• _EXERCISE REQUIREMENTS_
Copy out each line of the data that holds the word "group".

• _DATASET EXCERPTS_
Relaxed structures: La6BiSb3Te2

In La6BiSb3Te2, one La atom in 18 (next to 1 Bi, 3 Sb and 2 Te) was replaced by K, Y or Ba. All runs used one cell of 36 atoms, in which the atoms and the lattice relaxed.

La6BiSb3Te2 (P-1), relaxed in r2SCAN:
{"group": "P-1", "cell": {"a": 4.636, "b": 9.275, "c": 10.368, "alpha": 102.98, "beta": 102.88, "gamma": 90.0}, "sites": [["Bi", "1a", 0, 0, 0], ["La", "2i", 0.1643, 0.5885, 0.3286], ["La", "2i", 0.1677, 0.0775, 0.3353], ["La", "2i", 0.4984, 0.2521, 0.9965], ["Sb", "1c", 0, 0.5, 0], ["Sb", "2i", 0.3327, 0.1675, 0.6653], ["Te", "2i", 0.3326, 0.6654, 0.6651]]}

La6BiSb3Te2 (P-1), relaxed in PBEsol:
{"group": "P-1", "cell": {"a": 4.564, "b": 9.124, "c": 10.198, "alpha": 77.08, "beta": 77.13, "gamma": 90.0}, "sites": [["Bi", "1a", 0, 0, 0], ["La", "2i", 0.165, 0.5872, 0.6701], ["La", "2i", 0.1679, 0.0789, 0.6641], ["La", "2i", 0.4988, 0.2528, 0.0026], ["Sb", "1c", 0, 0.5, 0], ["Sb", "2i", 0.333, 0.1675, 0.3341], ["Te", "2i", 0.3328, 0.666, 0.3344]]}

La6BiSb3Te2 (P-1), relaxed in HSE06:
{"group": "P-1", "cell": {"a": 4.614, "b": 9.23, "c": 10.318, "alpha": 77.02, "beta": 77.13, "gamma": 89.99}, "sites": [["Bi", "1a", 0, 0, 0], ["La", "2i", 0.1643, 0.5886, 0.6714], ["La", "2i", 0.1677, 0.0775, 0.6646], ["La", "2i", 0.4984, 0.2521, 0.0034], ["Sb", "1c", 0, 0.5, 0], ["Sb", "2i", 0.3328, 0.1674, 0.3346], ["Te", "2i", 0.3325, 0.6654, 0.3349]]}

K substituting for La (next to 1 Bi, 3 Sb and 2 Te) in La6BiSb3Te2 (P-1), 1 in 18, relaxed in r2SCAN:
36
Lattice="-2.1523 -4.652 9.0565 -7.9941 -2.3257 -9.0569 10.148 -6.9801 -0.0002" pbc="T T T"
Sb -1.612 -6.974 -7.538
La 1.572 -6.99 -6.795
Te -5.33 -4.738 -5.955
La -2.066 -4.637 -5.344
Sb 1.076 -9.305 -4.536
Sb 1.072 -4.657 -4.53
La 4.228 -9.286 -3.774
La -5.932 -6.99 -3.666
Te -2.678 -6.979 -3.027
Te -2.675 -2.329 -3.038
La 0.592 -11.643 -2.268
La 0.57 -6.979 -2.291
Sb -6.371 -4.574 -1.583
Sb 3.737 -6.982 -1.526
La -3.249 -9.292 -0.689
La 6.878 -6.977 -0.715
La -3.251 -4.668 -0.689
Bi 0.005 -9.307 -0.006
Bi 10.05 -6.98 -0.024
Bi 0.002 -4.65 -0.005
La 3.243 -9.319 0.68
La 3.233 -4.642 0.697
K -6.934 -6.98 0.76
Sb 6.387 -9.31 1.515
Sb -3.658 -6.978 1.545
La -0.539 -6.979 2.29
La -0.574 -2.313 2.267
Te 2.697 -6.975 3.031
Te 2.674 -11.56 3.068
La 5.93 -6.982 3.725
La -4.209 -4.664 3.711
Sb -1.069 -4.648 4.533
La 2.07 -9.31 5.323
Te 5.326 -9.302 6.02
La -1.563 -6.969 6.793
Sb 1.619 -7.049 7.503

K substituting for La (next to 1 Bi, 3 Sb and 2 Te) in La6BiSb3Te2 (P-1), 1 in 18, relaxed in PBEsol:
36
Lattice="-2.1142 -4.5793 8.9045 -7.8645 -2.2898 -8.9079 9.9804 -6.8716 0.0023" pbc="T T T"
Sb -1.581 -6.867 -7.412
La 1.553 -6.878 -6.672
Te -5.245 -4.66 -5.865
La -2.047 -4.568 -5.242
Sb 1.059 -9.16 -4.46
Sb 1.054 -4.584 -4.455
La 4.173 -9.141 -3.72
La -5.822 -6.886 -3.62
Te -2.633 -6.87 -2.974
Te -2.628 -2.293 -2.982
La 0.552 -6.87 -2.26
La 0.573 -11.459 -2.241
Sb -6.272 -4.506 -1.556
Sb 3.671 -6.873 -1.502
La -3.195 -9.149 -0.692
La 6.762 -6.869 -0.714
La -3.198 -4.593 -0.693
Bi 0.005 -9.162 -0.007
Bi 9.891 -6.872 -0.02
Bi 0.002 -4.578 -0.005
La 3.192 -9.168 0.682
K -6.815 -6.87 0.746
La 3.182 -4.575 0.702
Sb 6.288 -9.164 1.491
Sb -3.602 -6.869 1.517
La -0.556 -2.281 2.239
La -0.524 -6.87 2.257
Te 2.629 -11.382 3.008
Te 2.65 -6.867 2.979
La 5.82 -6.873 3.677
La -4.154 -4.588 3.662
Sb -1.051 -4.577 4.456
La 2.052 -9.162 5.226
Te 5.242 -9.157 5.927
La -1.545 -6.863 6.668
Sb 1.587 -6.936 7.385

K substituting for La (next to 1 Bi, 3 Sb and 2 Te) in La6BiSb3Te2 (P-1), 1 in 18, relaxed in HSE06:
36
Lattice="-2.1438 -4.6299 9.0155 -7.9549 -2.3143 -9.0138 10.1008 -6.9475 -0.0021" pbc="T T T"
Sb -1.601 -6.941 -7.504
La 1.566 -6.957 -6.765
Te -5.304 -4.718 -5.924
La -2.053 -4.615 -5.321
Sb 1.072 -9.261 -4.515
Sb 1.068 -4.635 -4.51
La 4.209 -9.243 -3.757
La -5.903 -6.957 -3.646
Te -2.664 -6.945 -3.014
Te -2.661 -2.318 -3.024
La 0.588 -11.587 -2.26
La 0.566 -6.946 -2.282
Sb -6.343 -4.555 -1.571
Sb 3.72 -6.95 -1.52
La -3.232 -9.249 -0.686
La 6.846 -6.944 -0.713
La -3.235 -4.645 -0.686
Bi 0.005 -9.263 -0.007
Bi 10.01 -6.947 -0.025
Bi 0.003 -4.628 -0.005
La 3.23 -9.273 0.675
La 3.219 -4.623 0.693
K -6.901 -6.946 0.763
Sb 6.359 -9.266 1.505
Sb -3.645 -6.945 1.536
La -0.536 -6.947 2.279
La -0.572 -2.301 2.256
Te 2.683 -6.942 3.018
Te 2.661 -11.503 3.055
La 5.9 -6.95 3.705
La -4.189 -4.641 3.693
Sb -1.064 -4.627 4.511
La 2.06 -9.264 5.3
Te 5.301 -9.259 5.991
La -1.558 -6.937 6.761
Sb 1.608 -7.011 7.475

Y substituting for La (next to 1 Bi, 3 Sb and 2 Te) in La6BiSb3Te2 (P-1), 1 in 18, relaxed in r2SCAN:
36
Lattice="-2.1378 -4.6243 9.0018 -7.942 -2.3163 -9.0048 10.0753 -6.9341 0.001" pbc="T T T"
Sb -1.59 -6.938 -7.497
La 1.57 -6.941 -6.728
Te -5.27 -4.56 -6.053
La -2.066 -4.624 -5.302
Sb 1.066 -9.253 -4.496
Sb 1.066 -4.623 -4.501
La 4.187 -9.271 -3.682
La -5.887 -6.922 -3.725
Te -2.663 -6.935 -3.015
Te -2.659 -2.315 -3.007
La 0.572 -11.568 -2.265
La 0.578 -6.938 -2.266
Sb 3.747 -6.938 -1.499
Sb -6.362 -4.676 -1.462
La -3.224 -9.246 -0.702
La 6.899 -6.936 -0.687
La -3.222 -4.63 -0.698
Bi -0.008 -9.25 0.002
Bi -9.996 -6.941 0.021
Bi -0.004 -4.624 0
La 3.208 -9.258 0.709
Y -6.848 -6.942 0.653
La 3.215 -4.613 0.696
Sb 6.347 -9.248 1.51
Sb -3.816 -6.938 1.486
La -0.614 -6.936 2.26
La -0.567 -2.309 2.271
Te 2.665 -11.631 2.969
Te 2.639 -6.933 3.007
La 5.878 -6.934 3.706
La -4.206 -4.629 3.704
Sb -1.075 -4.623 4.497
La 2.051 -9.243 5.302
Te 5.276 -9.249 5.994
La -1.561 -6.932 6.735
Sb 1.583 -6.885 7.522

Y substituting for La (next to 1 Bi, 3 Sb and 2 Te) in La6BiSb3Te2 (P-1), 1 in 18, relaxed in PBEsol:
36
Lattice="-2.0976 -4.5524 8.8553 -7.8184 -2.2821 -8.8653 9.9102 -6.8262 0.0069" pbc="T T T"
Sb -1.565 -6.831 -7.377
La 1.546 -6.835 -6.613
Te -5.192 -4.49 -5.965
La -2.052 -4.553 -5.207
Sb 1.043 -9.111 -4.424
Sb 1.044 -4.553 -4.428
La -5.777 -6.812 -3.686
La 4.129 -9.131 -3.629
Te -2.617 -6.829 -2.963
Te -2.614 -2.281 -2.955
La 0.553 -11.389 -2.235
La 0.561 -6.832 -2.235
Sb 3.681 -6.832 -1.471
Sb -6.264 -4.605 -1.444
La -3.174 -9.103 -0.706
La 6.787 -6.829 -0.682
La -3.172 -4.559 -0.701
Bi -0.008 -9.109 0.002
Bi -9.835 -6.835 0.013
Bi -0.003 -4.552 -0.001
La 3.158 -9.117 0.712
Y -6.734 -6.837 0.654
La 3.166 -4.539 0.696
Sb 6.247 -9.106 1.491
Sb -3.746 -6.832 1.461
La -0.6 -6.828 2.228
La -0.551 -2.273 2.24
Te 2.618 -11.453 2.921
Te 2.592 -6.825 2.952
La 5.766 -6.825 3.661
La -4.15 -4.559 3.653
Sb -1.055 -4.551 4.424
La 2.035 -9.101 5.204
Te 5.197 -9.105 5.905
La -1.538 -6.825 6.618
Sb 1.558 -6.778 7.394

Y substituting for La (next to 1 Bi, 3 Sb and 2 Te) in La6BiSb3Te2 (P-1), 1 in 18, relaxed in HSE06:
36
Lattice="-2.1272 -4.6014 8.9567 -7.904 -2.307 -8.9611 10.0254 -6.8999 0.001" pbc="T T T"
Sb -1.583 -6.905 -7.461
La 1.561 -6.907 -6.696
Te -5.246 -4.538 -6.024
La -2.056 -4.604 -5.276
Sb 1.059 -9.209 -4.475
Sb 1.06 -4.602 -4.479
La 4.165 -9.226 -3.662
La -5.86 -6.89 -3.709
Te -2.651 -6.903 -3.001
Te -2.647 -2.305 -2.993
La 0.566 -11.512 -2.256
La 0.574 -6.906 -2.255
Sb 3.727 -6.905 -1.492
Sb -6.332 -4.655 -1.456
La -3.208 -9.203 -0.701
La 6.865 -6.903 -0.683
La -3.206 -4.606 -0.696
Bi -0.008 -9.206 0.001
Bi -9.946 -6.909 0.02
Bi -0.004 -4.602 0
Y -6.816 -6.911 0.65
La 3.192 -9.212 0.705
La 3.2 -4.592 0.692
Sb 6.316 -9.203 1.502
Sb -3.798 -6.905 1.478
La -0.611 -6.902 2.248
La -0.565 -2.299 2.26
Te 2.651 -11.576 2.954
Te 2.626 -6.9 2.992
La 5.848 -6.899 3.686
La -4.184 -4.607 3.685
Sb -1.069 -4.601 4.475
La 2.04 -9.198 5.276
Te 5.249 -9.203 5.963
La -1.556 -6.899 6.7
Sb 1.575 -6.852 7.483

Ba substituting for La (next to 1 Bi, 3 Sb and 2 Te) in La6BiSb3Te2 (P-1), 1 in 18, relaxed in r2SCAN:
36
Lattice="-2.1536 -4.6547 9.0634 -8.001 -2.3291 -9.0653 10.1549 -6.9842 0" pbc="T T T"
Sb -1.615 -6.982 -7.546
La 1.56 -6.985 -6.794
Te -5.336 -4.744 -5.954
La -2.057 -4.654 -5.337
Sb 1.077 -9.31 -4.542
Sb 1.077 -4.66 -4.534
La 4.227 -9.282 -3.763
La -5.934 -7.009 -3.69
Te -2.68 -6.987 -3.03
Te -2.681 -2.328 -3.042
La 0.581 -11.64 -2.287
La 0.568 -6.984 -2.293
Sb -6.376 -4.581 -1.588
Sb 3.733 -6.982 -1.531
La -3.235 -9.312 -0.697
La 6.868 -6.983 -0.716
La -3.237 -4.658 -0.7
Bi 0.007 -9.313 -0.006
Bi 10.04 -6.984 -0.03
Bi 0.004 -4.655 -0.002
La 3.245 -9.305 0.682
La 3.236 -4.666 0.7
Ba -6.937 -6.984 0.751
Sb 6.39 -9.314 1.514
Sb -3.648 -6.983 1.546
La -0.529 -6.984 2.294
La -0.589 -2.325 2.278
Te 2.703 -6.985 3.038
Te 2.672 -11.554 3.077
La 5.937 -6.986 3.727
La -4.203 -4.656 3.726
Sb -1.067 -4.655 4.538
La 2.071 -9.315 5.33
Te 5.326 -9.308 6.026
La -1.579 -6.985 6.782
Sb 1.619 -7.058 7.508

Ba substituting for La (next to 1 Bi, 3 Sb and 2 Te) in La6BiSb3Te2 (P-1), 1 in 18, relaxed in PBEsol:
36
Lattice="-2.1142 -4.5821 8.9114 -7.8716 -2.2945 -8.9182 9.9845 -6.8747 0.0039" pbc="T T T"
Sb -1.586 -6.876 -7.421
La 1.541 -6.875 -6.673
Te -5.252 -4.67 -5.864
La -2.042 -4.584 -5.237
Sb 1.058 -9.166 -4.466
Sb 1.058 -4.587 -4.458
La 4.171 -9.137 -3.713
La -5.823 -6.905 -3.641
Te -2.636 -6.879 -2.977
Te -2.635 -2.292 -2.987
La 0.561 -11.459 -2.257
La 0.548 -6.876 -2.263
Sb -6.277 -4.512 -1.565
Sb 3.663 -6.873 -1.507
La -3.186 -9.169 -0.7
La 6.748 -6.873 -0.716
La -3.187 -4.585 -0.704
Bi 0.006 -9.168 -0.007
Bi 9.875 -6.874 -0.025
Bi 0.003 -4.584 -0.002
La 3.193 -9.158 0.684
Ba -6.818 -6.876 0.739
La 3.184 -4.596 0.706
Sb 6.29 -9.167 1.491
Sb -3.588 -6.875 1.517
La -0.568 -2.291 2.247
La -0.513 -6.876 2.262
Te 2.625 -11.374 3.017
Te 2.657 -6.877 2.986
La 5.826 -6.877 3.681
La -4.149 -4.582 3.673
Sb -1.048 -4.584 4.461
La 2.053 -9.167 5.232
Te 5.24 -9.163 5.934
La -1.558 -6.877 6.661
Sb 1.586 -6.947 7.39

Ba substituting for La (next to 1 Bi, 3 Sb and 2 Te) in La6BiSb3Te2 (P-1), 1 in 18, relaxed in HSE06:
36
Lattice="-2.1434 -4.6325 9.0188 -7.9605 -2.3184 -9.0203 10.1042 -6.9515 -0.001" pbc="T T T"
Sb -1.605 -6.95 -7.51
La 1.554 -6.953 -6.761
Te -5.308 -4.723 -5.924
La -2.045 -4.632 -5.312
Sb 1.072 -9.267 -4.52
Sb 1.073 -4.638 -4.512
La 4.208 -9.238 -3.743
La -5.904 -6.976 -3.67
Te -2.666 -6.954 -3.017
Te -2.667 -2.318 -3.027
La 0.576 -11.586 -2.276
La 0.564 -6.951 -2.283
Sb -6.347 -4.564 -1.577
Sb 3.714 -6.95 -1.524
La -3.22 -9.269 -0.694
La 6.834 -6.95 -0.714
La -3.222 -4.635 -0.697
Bi 0.006 -9.269 -0.007
Bi 9.995 -6.951 -0.031
Bi 0.004 -4.634 -0.002
La 3.231 -9.261 0.678
La 3.22 -4.645 0.696
Ba -6.902 -6.951 0.752
Sb 6.36 -9.27 1.505
Sb -3.634 -6.95 1.536
La -0.525 -6.951 2.281
La -0.585 -2.314 2.266
Te 2.689 -6.952 3.024
Te 2.658 -11.5 3.06
La 5.906 -6.954 3.707
La -4.182 -4.634 3.706
Sb -1.062 -4.633 4.514
La 2.062 -9.27 5.305
Te 5.299 -9.265 5.996
La -1.573 -6.953 6.747
Sb 1.608 -7.02 7.477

• _EXPECTED ANSWER_
{"group": "P-1", "cell": {"a": 4.636, "b": 9.275, "c": 10.368, "alpha": 102.98, "beta": 102.88, "gamma": 90.0}, "sites": [["Bi", "1a", 0, 0, 0], ["La", "2i", 0.1643, 0.5885, 0.3286], ["La", "2i", 0.1677, 0.0775, 0.3353], ["La", "2i", 0.4984, 0.2521, 0.9965], ["Sb", "1c", 0, 0.5, 0], ["Sb", "2i", 0.3327, 0.1675, 0.6653], ["Te", "2i", 0.3326, 0.6654, 0.6651]]}
{"group": "P-1", "cell": {"a": 4.564, "b": 9.124, "c": 10.198, "alpha": 77.08, "beta": 77.13, "gamma": 90.0}, "sites": [["Bi", "1a", 0, 0, 0], ["La", "2i", 0.165, 0.5872, 0.6701], ["La", "2i", 0.1679, 0.0789, 0.6641], ["La", "2i", 0.4988, 0.2528, 0.0026], ["Sb", "1c", 0, 0.5, 0], ["Sb", "2i", 0.333, 0.1675, 0.3341], ["Te", "2i", 0.3328, 0.666, 0.3344]]}
{"group": "P-1", "cell": {"a": 4.614, "b": 9.23, "c": 10.318, "alpha": 77.02, "beta": 77.13, "gamma": 89.99}, "sites": [["Bi", "1a", 0, 0, 0], ["La", "2i", 0.1643, 0.5886, 0.6714], ["La", "2i", 0.1677, 0.0775, 0.6646], ["La", "2i", 0.4984, 0.2521, 0.0034], ["Sb", "1c", 0, 0.5, 0], ["Sb", "2i", 0.3328, 0.1674, 0.3346], ["Te", "2i", 0.3325, 0.6654, 0.3349]]}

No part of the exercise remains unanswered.